Today, if one went into Trincity, one would not see a football field, a community center, a health center, or any other facility that contributes to the people’s development. Millennium Park, the only green space in the area, is reserved for golfers.
TASC fears the impact this building will have on the livability of its aging community. No building in the area is more than two stories high. When the citizens first arrived, it was generally agreed, that in keeping with architectural harmony of the area, no building should be more than two stories high. Many residents even opposed the construction of a three-story building at Millennium Park.
Now comes Bhagwansing with its proposal to build a five-story, seven-level building on the banks of the Miss Gutter Ravine, a river that lies about 75 feet from the nearest home. It would contain 230 parking spaces. Apart from the disruption such a building will cause to community life, the concentration of so many people and so much traffic will spread the seeds of greater violence and increased crime.
On April 30, at its second consultation with the community, Bhagwansingh informed the residents it had the necessary approvals to start construction. This led Dr. Carol James to ask how much, if any, consideration was given to the human factor in this frenzied building activity. I want to know how a five-story, seven-level monstrosity will harmonize itself architecturally within the area.

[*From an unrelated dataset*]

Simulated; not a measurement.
{"formula": "InGaPaCl6", "space_group": "P-31c", "property": "magnetic ground state among collinear orders", "method": {"name": "r²SCAN+rVV10", "program": "dft", "known_error": "On compounds of Ce, Yb and the actinides in our tests, it told rightly whether a magnet has a net moment or is an antiferromagnet in 29 of 41, and gave moments to 30 of 43 that have no magnetic order. Its competing phases and elements may have used any of our builds. Put on one zero, their energies agreed within 0.13 meV per atom in nine of ten, but about one magnetic run in fifty ended in another state."}, "notes": ["The moments are spins alone, and a site's is that within a sphere whose radius is about 0.4 of its atom's shortest bond.", "The values with spin–orbit coupling rest on a further run, with no atom moved and the spins started along c. All the others leave it out.", "Few compounds of Pa have been made, so a missing competing phase is likelier than usual.", "A partly filled 5f shell has several states in r²SCAN, and a calculation can end in one that is up to 0.1 eV per atom above the lowest, with another gap and another ranking of the magnetic orders.", "The moments on protactinium are the spins alone, without the orbital moment, which opposes the spin and is usually as large or larger. The real moments on protactinium, and their order, may be quite different, or they may vanish.", "This is the lowest state found from 12 collinear starts.", "r²SCAN puts the filled 5f levels of protactinium too high and the empty ones too low, so the real gap may be much wider than r²SCAN's, as it was by 1.5 to 2 eV in our tests of three dioxides.", "With spin–orbit coupling a gap in r²SCAN+rVV10 is usually too narrow, so it needn't be nearer the real one than the gap without."], "caution": "Some of these results are doubtful; see the notes after them.", "values": {"magnetic_order": "ferromagnetic", "kind_of_order_is_decided_in_this_method": false, "net_moment_μB_per_formula_unit": 1.0, "magnetisation_T": 0.04, "site_moments_μB": {"Pa": 0.93}, "with_spin_orbit": {"sizes_of_spin_moments_μB": {"Pa": 0.86}, "net_spin_moment_μB_per_formula_unit": 0.93}, "without_it_on_the_same_k_points": {"sizes_of_spin_moments_μB": {"Pa": 0.93}, "net_spin_moment_μB_per_formula_unit": 1.0}}, "structure": {"cell": {"a": 7.465, "c": 12.131}, "sites": [["In", "2b", 0, 0, 0], ["Ga", "2c", "1/3", "2/3", 0.25], ["Pa", "2d", "2/3", "1/3", 0.25], ["Cl", "12i", 0.0319, 0.3796, 0.6275]], "relaxed_in": "r²SCAN+rVV10", "starting_structure": "a calculated one from the Alexandria database"}, "ground_state": {"method": "r²SCAN+rVV10", "program": "dft", "energy_above_hull_meV_per_atom": 77}, "notes_on_the_results": {"notes": ["The magnetic order is undecided, since the lowest states are too close to rank with confidence. One of them has opposed spins and no net moment, and the values are for another. The spins lie 7.4 Å or more apart and hardly couple, so they would be paramagnetic at all but the lowest temperatures."]}}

Camile Robinson Regis insists that the site on which Bhagwangansingh plans to construct its building was always meant for commercial use. Residents have a different understanding of this matter, when and how it occurred. Even if the former were true, is Ms. Regis Robinson willing to argue that this stipulation is writ in stone? Were residents consulted when this decision was made?
Residents recognize there must be a balance between social, economic, and environmental demands. At the October 2015 consultation, Paul Leacock suggested that the building be placed in HCL Business Park that is located not far from where Bhagwansingh’s hardware store is now located. He noted, “It would make more sense to place the building inside there since it is a commercial building.”
The residents are angry. They want to know on whose side PNM’s Executive and Robinson Regis have aligned themselves. They even wonder if people’s lives really matter to the PNM.